● **Text under study**:
▬▬▬▬▬▬

Author Information: Robert D’Amico, University of Florida, email@example.com
D’Amico, Robert. “Reply to Corlett’s ‘Searle on Human Rights.’” Social Epistemology Review and Reply Collective 5, no. 5 (2016): 30-36.
Please refer to:
- Corlett, J. Angelo. “Searle on Human Rights.” Social Epistemology 30, no. 4 (2016): 440-463.
Image credit: fotogake, via flickr
J. Angelo Corlett in “Searle on Human Rights” outlines a summary of Searle’s work on social theory so as to then mount a criticism of Searle’s lecture “Human Rights.” I find Corlett’s criticism of Searle quite perplexing and based on an uncharitable reading of what Searle states as his view. The aims of my reply are as follows. First, I provide a very brief account of what Searle means when he describes his ontology as naturalistic and thus what ethical naturalism must come to for Searle. Second, I explain why Corlett’s criticism is perplexing in view of Corlett’s own discussion of Searle. I suggest how to reformulate Corlett’s point by looking more closely at a passage from Searle’s lecture that does address at least a version of Corlett’s objection. Finally, I conclude that though Searle’s defense of human rights does raise some problems for his sketch of ethical naturalism, that problem has two possible responses. Either the concept of human rights is otiose or ethical naturalism fails. I am not sure that this choice captures Corlett’s intent, but it is the only plausible reading of his criticism in my view.

▬▬▬▬▬▬

● **Description of the task**:
Answer these questions about the reply on Searle and human rights.
1. In which volume and issue number of Social Epistemology Review and Reply Collective did the reply appear?
2. What does the reply's author set out to provide first?
3. Which two possible responses are named for the problem that Searle's defense of human rights raises?

▬▬▬▬▬▬

Calculated properties

* HfRuP (#129): DFT (r2SCAN) volume 15.4 Å³ per atom
* YZn3 (#62): DFT (r2SCAN) volume 18.1 Å³ per atom; vs experiment: volume = 18.62 Å³/atom (diffraction)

DFT results

scheelite-type gadolinium orthovanadate | r²SCAN | mean Bader basin volume (Gd): 13.9 Å³ | mean Bader basin volume (V): 6.9 Å³ | mean Bader basin volume (O): 13.1 Å³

Calculated properties

MoHfGaAlO$_8$ (space group Cm), +2.4% biaxial strain in the (010) plane / r2SCAN / longest Mo–neighbour distance in the first coordination sphere 2.234 angstrom / strain component in the direction normal to (010) -1.449 %
B27 FeB, -1.2% biaxial strain in the (001) plane / PBE / calculated VBM–CBM gap 0.0 eV; vs measured: unstrained FeB (Pnma): band gap 0 eV (a metal, no gap)
Sn$_2$In$_2$AuSb (space group R3m) / rev-vdW-DF2 / formation enthalpy 0.0 eV/atom
InAu$_2$Tb (space group Fm-3m) / LDA (VWN) / net magnetic moment μ 1.5 μ_B/atom
NbAl (space group C2/m) / PBEsol / volume per atom 17 A^3/atom
PbZrBa$_2$O$_6$ (space group P4/mmm), +2.4% biaxial strain in the (001) plane / PBE / E$_{strained}$ − E$_{unstrained}$ 13.75 meV atom⁻¹ / mean in-plane stress (negative in compression) 5.813 GPa
GaScYN$_3$ (space group Imm2), on the lattice of YScInN3 / LDA / m$_e$* 0.42 m0
Al$_3$Pt$_5$ (space group Pbam), +2.4% biaxial strain in the (001) plane / PBE / average DOS within approximately ±0.4 eV of the Fermi level 0.267 states/eV per atom
2H-WSe$_2$, +2% biaxial strain in the (0001) plane / LDA / volume per atom 20 A^3/atom; vs measured: unstrained WSe2 (P63/mmc): volume 20.26 Å³/atom (diffraction)
Cr$_2$NbHf$_2$N$_5$ (space group R3m), -3% biaxial strain in the (0001) plane / LDA / strain component in the direction normal to (0001) 3.067 %
TiO$_2$ (space group P4$_2$/mnm), on the lattice of SnO2 / r2SCAN (remark: doubtful) / m$_e$* 1.13 m0; vs measured: unstrained TiO2 (anatase, I41/amd): electron mass 1 m_e (single crystal)
Ta$_2$Se$_5$ (space group Cmmm) / r2SCAN / volumetric mass density 6.322 g cm⁻³ / average nearest-neighbor distance 2.502 angstrom / a 5.136 angstrom / lattice parameter b 15.55 angstrom / c lattice constant 4.977 angstrom / average Se-site bond length (first coordination sphere) 2.541 angstrom
CrNbCN (space group R3m) / PBE / net magnetic moment μ 0.5 μ_B/atom
Mo$_3$NbTa (space group Cm) / PET-MAD-S 1.6 (machine-learned potential) / volume per atom 17 A^3/atom
Sn$_2$Li$_2$O$_5$ (space group Ccc2), +1.5% uniaxial strain along [010], other dimensions held / PBEsol (remark: doubtful) / directionally averaged hole effective mass (harmonic mean) 3.394 m0
Mo$_3$TaAs$_4$ (space group Cmc2$_1$), +2.25% shear strain between [001] and [010] / PET-MAD-S 1.6 (machine-learned potential) / E$_{strained}$ − E$_{unstrained}$ 2.993 meV atom⁻¹ / tangential stress 2.454 GPa
KLaPt2Sb2 (space group Pmm2), -0.5% biaxial strain in the (001) plane / PBE / average DOS within approximately ±0.2 eV of the Fermi level 0.558 states/eV per atom / E$_{strained}$ − E$_{unstrained}$ 0.346 meV atom⁻¹ / mean in-plane stress (negative in compression) -0.406 GPa
CrLuB$_4$ (space group Pbam) / PBE / formation enthalpy -0.7 eV/atom
beta-ZrSi (space group Cmcm) / rSCAN (remark: doubtful: it includes the strain energy of another functional's geometry) / formation enthalpy -1.0 eV/atom; vs measured: ZrSi (phase not stated): formation enthalpy -149.5 kJ/mol
InMg$_2$Mn (space group Fm-3m) / PW91 / formation enthalpy 0.2 eV/atom
Hg$_2$CdTe$_3$ (space group C2), +1.5% uniaxial strain along [100] / LDA / E$_{strained}$ − E$_{unstrained}$ 0.865 meV atom⁻¹ / axial stress under uniaxial loading (tensile positive) 0.631 GPa
Co$_3$Fe (space group P4/mmm), +2% biaxial strain in the (100) plane / PET-OMat-S (machine-learned potential) / E$_{strained}$ − E$_{unstrained}$ 9.068 meV atom⁻¹ / mean in-plane stress (negative in compression) 6.424 GPa
ZrTiO4 (space group P-4m2), at 4 GPa / PBE (remark: doubtful) / directionally averaged hole effective mass (harmonic mean) 1.208 m0
Pt$_2$Sb$_3$ (space group P6$_3$/mmc) / PET-OMAD-S (machine-learned potential) / Voigt–Reuss–Hill shear modulus 21.78 GPa / E$_{VRH}$ 61.48 GPa / single-crystal elastic constant C11 152.4 GPa / single-crystal elastic constant C12 112.1 GPa / single-crystal elastic constant C13 86.29 GPa / single-crystal elastic constant C33 162.5 GPa
NiPt$_2$TiSi$_4$ (space group Pm) / PBE / minimum distance from Pt to its nearest neighbors 2.427 angstrom / longest Pt–neighbour distance in the first coordination sphere 2.970 angstrom
CrTiC$_2$ (space group R-3m) / r2SCAN / lowest zone-centre optic mode frequency (negative when imaginary) 159.9 cm⁻¹
Nb$_2$O$_5$ (space group I4/mmm) / GW (G0W0@PBE) / calculated lowest direct bandgap 2.194 eV; vs measured: Nb2O5 (orthorhombic, Pbam): band gap 3.5 eV
CoGe$_2$ (space group I4/mmm) / PBE / calculated VBM–CBM gap 0.0 eV; vs measured: CoGe2 (phase not stated): band gap 0 eV (metallic, no gap)
MoK$_2$Cl$_3$Br$_3$ (space group R3m) / PBE / volume per atom 31 A^3/atom
ReTi$_3$S$_5$Se$_3$ (space group P3m1), on the lattice of Mo3ReS5Se3 / HSE06 / largest local spin magnetic moment μ$_{spin}$ 0.460 μ_B
SnSiGe$_2$ (space group R3m) / LAK / formation enthalpy 0.1 eV/atom
ScIn3N4 (space group Cm) / PET-MAD-S 1.6 (machine-learned potential) / formation enthalpy -0.6 eV/atom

▬▬▬▬▬▬

● **Result**:
1. It appeared in volume 5, issue number 5.
2. The author first provides a very brief account of what Searle means when he describes his ontology as naturalistic and thus what ethical naturalism must come to for Searle.
3. Either the concept of human rights is otiose or ethical naturalism fails.